As a person Mandy took a pride in all she did, home, work, food and clothes- she had a great sense of fun, a good sense of humour- a raucous laugh some-one described. She never said a bad word about anybody, and she also had some good friends. She cared for Stella, as well as David and Adam- she valued life and people. And as I have said all these qualities were to help see her through the 16 years after Adam’s birth. For as it became clear that Adam was going to develop into a fit, strong young man, so she became ill. For the first 10 years after Adam’s birth his survival was to be the focus of her energy; for the next 6 years it was her own survival. She never complained, she said she would handle it; she never said why me. And with the support of David, and good friends she battled against her illness. Gradually the pattern of life took on a different shape; as the end drew near for David, it was a case of spending mornings on the golf course with Adam, and afternoons with Mandy in Thorpe Hall.

And good things came out of the battle. Good like Daphne proved their true worth. The family drew closer together; Stellla showed what a loving mother and grandmother she was; David’s employer, Perkins, showed that they were also a concerned friend.

Precious moments were valued, like trips to Scotland; the peace of Iona and its cathedral; a foretaste almost of the peace that was to come for Mandy. For the struggle is now over; her body is at rest, free from pain and discomfort. Sometimes it is difficult to see purpose, shape and pattern in our lives. But if we look about us, away from the confusion and muddle of our own lives we can see that shape and pattern there is. We can see that the stars and planets in the heavens move in a fixed pattern; the suns sets and rises; the seasons come and go, and as surely as Spring follows winter, greenery dies back and returns to new life. We can see evidence of the pattern around us; but as one monk said to me; there is also a purpose and shape to our own lives- it’s just that we lie too close to the carpet to see the pattern in our lives.

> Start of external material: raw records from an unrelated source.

# Estimates from a network trained on simulations for materials that may not exist

With an ML model of a dielectric-dependent hybrid + SOC, we obtain for the β-(In0.25Ga0.75)2O3/β-Al0.5In0.25Ga1.25O3 heterojunction, strained to β-Ga2O3 (001) (remark: this method failed a lab check) an Ec(β-Al0.5In0.25Ga1.25O3) - Ec(β-In0.5Ga1.5O3) of 0.5 eV.
With an ML model of a dielectric-dependent hybrid + SOC, we obtain for the K0.5Na0.5TaO3/KTaO3 heterojunction, strained to LaGaO3 (001) (remark: this method failed a lab check) an Ec(KTaO3) - Ec(K0.5Na0.5TaO3) of -0.2 eV.
With an ML model of a dielectric-dependent hybrid + SOC, we obtain for the KNb0.5Sb0.5O3/KTaO3 heterojunction, strained to K0.5Ag0.5SbO3 (001) (remark: this method failed a lab check) an Ec(KTaO3) - Ec(KNb0.5Sb0.5O3) of -0.7 eV.
Calculations on the Sr0.5Ca0.5SnO3/SrSn0.5Ti0.5O3 heterojunction, strained to Sr0.5Pb0.5Zr0.5Ti0.5O3 (001) with an ML model of a dielectric-dependent hybrid + SOC (remark: this method failed a lab check) yield an Ec(SrSn0.5Ti0.5O3) - Ec(Sr0.5Ca0.5SnO3) of 1.0 eV.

ML estimates (not simulated directly).

Task: estimate the ML-r2SCAN result for the (103) face of Cs1 P1 Sr1 (space group #129).
Answer: ionization energy 2.16 eV

Q: What does ML-r2SCAN give for Ag as a dilute alloying solute in Mo?
A: The heat of solution from its element is 1.98 eV.

Q: What does ML-r2SCAN with HSE06's shift give for amorphous Si90Ta10 oxide (remark: a learned potential made the glass; this method failed a lab check)?
A: The predicted Tauc gap is 5.99 eV.

Q: What does ML-r2SCAN+rVV10 give for Pnma PtGe(011) on top of P6<sub>3</sub>/mmc Li<sub>3</sub>As(10-10) (remark: this method failed a lab check)?
A: The work of separation is 1.11 J/m².

Task: estimate the ML-r2SCAN with HSE06's shift result for La<sub>0.34</sub>Bi<sub>0.34</sub>Pb<sub>0.32</sub>O<sub>1.34</sub> glass (remark: a learned potential made the glass; this method failed a lab check).
Answer: predicted Tauc gap 2.92 eV

Task: estimate the ML-r2SCAN result for Ba2 O9 Sr1 Te3 (space group #83).
Answer: hole mass 1.93 m_e

Task: estimate the ML-r2SCAN result for Cl2 F1 Ga1 (space group #71).
Answer: formation energy -1.84 eV per atom

Task: estimate the ML-r2SCAN+rVV10 result for hafnium aluminum magnesium oxynitride glass (Al/(Hf+Al+Mg) = 0.11, Mg/(Hf+Al+Mg) = 0.09, N/(N+O) = 0.65) (remark: a learned potential made the glass).
Answer: density 9.16 g/cm³

Q: What does ML-r2SCAN+rVV10 give for tellurium lanthanum oxynitride glass (La/(Te+La) = 0.32, N/(N+O) = 0.44) (remark: a learned potential made the glass)?
A: The formation energy is -1.33 eV/atom.

Q: What does ML-r2SCAN+rVV10 give for the (10-2) face of La1 P1 Se4 (space group #11) (from the bulk band edges)?
A: The ionization energy is 5.84 eV.

Task: estimate the ML model of the study of a defect (r2SCAN, against HSE06's band edges, with one trapped carrier's self-interaction removed) result for H at an interstitial site in Mg3 O5 Zn2 (space group #12) (remark: further charges may be stable).
Answer: defect's formation energy in mid-gap, under the growth that favours it 1.54 eV

Task: estimate the ML-r2SCAN result for Al8 In3 P12 Sb1 (space group #1).
Answer: electronic permittivity by r2SCAN 9.2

Well I think we get more than a glimpse of the purpose and shape of Mandy’s life. It was a life, as I said motivated by faith, hope and love; by a determination not to let difficulties defeat us, for she never was beaten psychologically by her illness. It didn’t change her or distort her real self; she always remained the fine person she was, good; loving, caring and fun to be with, a loving wife, mother and daughter. With sadness We give thanks then for such a life, one that gave so much; confident in the knowledge that her body is at rest, and her soul at peace. In funerals we use the water of baptism to remind ourselves of God’s promise- the promise of new life that comes to Many now, and us all in our turn. For her the battle is over; we commit her with confidence to the loving care of her heavenly Father- in a place of refreshment, light and peace.